The arms contract between the UK government and Saudi Arabia have been ruled lawful by the High Court, after justices saw secret evidence.
The Campaign Against the Arms Trade (CAAT), which brought the case against the government, claimed the deal contravened UK humanitarian law. Saudi Arabia continues to use the British-made weapons in the Yemen conflict, where the UN says Saudi air strikes against Houthi rebels have resulted in thousands of civilian deaths.
However, after hearing “closed evidence, that will not be made public on grounds of national security, Lord Justice Burnett and Mr Justice Haddon-Cave found that the secretary of state’s decision to carry on the arms trade was not unlawful.
In a statement following the ruling, the group said:
“We’re disappointed in this verdict and will be pursuing an appeal process.
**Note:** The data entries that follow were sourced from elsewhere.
Computed values

When a Ti-on-Sc substitution in ordered Sc0.8In0.2N (space group I4/m) (1/12 substitution) is calculated with DFT-PBE (remark: doubtful), the total spin magnetic moment of the cell is 0.141 μB and the largest on-site spin moment is 0.031 μB.
When the (11-20) surface of GaAlO3 (space group R-3) (9.8 Å film) is calculated with DFT-PBE (remark: doubtful: it includes the strain energy of another functional's geometry), the surface energy γ is 1.72 J/m2.
When WSiO4 (space group Cmmm) is calculated with DFT-PBEsol, the lattice parameter a is 6.364 angstrom, the b is 6.602 angstrom, the cell parameter along the c axis is 2.680 angstrom, the density is 8.139 g/cm³, the ⟨d_NN⟩ is 1.813 angstrom and the average distance between W and its 6 nearest neighbours is 2.023 angstrom.
When a neutral Se vacancy in Sn2GeSe6 (space group P-31m) (27-atom cell, from the pure elements) is calculated with PET-MAD-S 1.6+D3(BJ) (machine-learned potential), the defect formation enthalpy ΔH_f is 1.07 eV.
We ran DFT (r2SCAN) on ordered Sn0.2Si0.6Ge0.2C (space group C2221) and found that its CBM effective mass is 0.36 mₑ.
When ordered Sn0.5Si0.25Ge0.25O2 (space group P1) is calculated with DFT-PBEsol, the CBM effective mass is 0.54 mₑ.
When ordered Hf0.25Ti0.25Zr0.5O2 (space group C222) is calculated with DFT-PBEsol, the formation energy per atom is -3.44 eV per atom.
When Pb substituting for Ga (site 2 of 2) in In3Ga2AlP6 (space group Cm) (1 in 6) is calculated with DFT (r2SCAN) (remark: doubtful), the total spin magnetic moment of the cell is 0.498 μB and the largest on-site spin moment is 0.058 μB.
We ran HSE06@PBE on the ZnHgCdTe3(010) surface (space group Imm2) (9.2 Å thick film) and found that its ionization energy is 5.55 eV.
When NiPtRu2 (space group P4mm) is calculated with DFT (r2SCAN), the density of states within about 0.2 eV of the Fermi energy is 1.206 states/eV per atom and the Fermi-surface average of v_F is 3.842 10⁵ m/s.
When ordered Sn0.5Ge0.5Se (space group Pmc21) is calculated with DFT (LDA), the calculated bandgap energy is 0.53 eV.
When the (001) surface of Ru2GeSi (space group P21) (4.8 Å film) is calculated with DFT (LDA) (remark: doubtful: it includes the strain energy of another functional's geometry), the surface energy γ is 2.43 J/m2.
We ran DFT (r2SCAN) on a neutral Ni vacancy (site 2 of 2) in NiKPS4 (space group P42/mnm) (calculated in a cell of 28 atoms) and found that its mean outward relaxation of the nearest neighbours around the defect is 0.227 angstrom and its max. displacement of host atoms is 0.230 angstrom.
We ran DFT (LDA) on TaKS3 (space group R3m) and found that its calculated bandgap energy is 0.18 eV.
We ran DFT-PBE on a N-on-O substitution (site 1 of 8) in Cr3MoO8 (space group Pm) (dopant: N, 6.25%) (remark: doubtful: the cells may differ in a second way, such as a distortion that only some of them made, so their differences needn't come from the stated change) and found that its lattice parameter a is 4.879 angstrom, its b is 2.905 angstrom, its cell parameter along the c axis is 9.413 angstrom, its average of the 3 shortest interatomic distances from the doping site is 1.858 angstrom and its ΔV_atom/V_atom is -0.579 %.
We ran DFT-PBEsol on CuAu-I-type MnPt (remark: not the ground state) and found that its volume per atom is 14.5 Å^3/atom. In experiments on it, the volume is 14.66 Å³/atom (diffraction).
We ran DFT (r2SCAN) on ordered GaAl0.5In0.5O3 (space group R3) (remark: doubtful: it includes the strain energy of another functional's geometry) and found that its mixing enthalpy with respect to R-3 GaAlO3 and R-3 GaInO3 is 29.86 meV per atom.
When an I-on-Te substitution (site 4 of 4) in MoSTe (space group P3m1) (dopant: I, 8.33%) is calculated with DFT (LDA), the density of states within about 0.4 eV of the Fermi energy is 0.180 states/eV per atom.
When TaVSr2O6 (space group P4/mmm) is calculated with DFT-PBEsol, the density of states within about 0.4 eV of the Fermi energy is 0.239 states/eV per atom, the spin polarization near the Fermi level is 63.94 % and the largest on-site spin moment is 1.343 μB.
We ran SevenNet-l3i5 (machine-learned potential) on a neutral O vacancy (next to 1 Hf and 1 Zr) in ordered Hf0.25Zr0.75O2 (space group I-42m) (24-atom supercell, elemental reference states) and found that its defect formation enthalpy ΔH_f is 5.99 eV.
We ran DFT-PBEsol on an Au-on-Co substitution in cobalt disilicide (space group R-3m) ((111)-oriented, in-plane biaxial strain of -1%, 1 of 8 sites doped) and found that its lattice parameter a is 3.719 angstrom, its cell parameter along the c axis is 9.502 angstrom, its average of the 8 shortest interatomic distances from the doping site is 2.478 angstrom and its ΔV_atom/V_atom is 2.401 %.
When an Au-on-Cd substitution (next to 1 S and 3 Se) in ordered Cd0.5Zn0.5S0.75Se0.25 (space group P3m1) (1/8 substitution) is calculated with PBE+D3 (remark: doubtful: the moment doesn't fit the electron count, so bands are partly filled on this k-mesh), the calculated largest E_g near the Fermi energy is 0.499 eV and the calculated energy of the lowest unoccupied state relative to the highest occupied state is 0.000 eV.
We ran DFT-PBEsol on a neutral Cd vacancy in ZnCdSiO4 (space group I212121) (calculated in a cell of 28 atoms) and found that its total spin magnetic moment of the cell is 2 μB and its largest on-site spin moment is 0.196 μB.
When ordered PbMo0.5W0.5O4 (space group I-4) is calculated with DFT (LDA), the formation energy per atom is -2.16 eV per atom.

We aim to fight it every step of the way”
Activist Symon Hill, who attended the High Court for the ruling, branded the use of closed evidence that will never be made public a “disgrace to democracy”.
James Lynch, Head of Arms Control and Human Rights at Amnesty International, commented:
“This is a deeply disappointing outcome which gives a green light to the UK authorities – and potentially Saudi Arabia’s other arms suppliers – to continue authorizing arms transfers to the Kingdom despite the clear risk they will be used to commit violations.”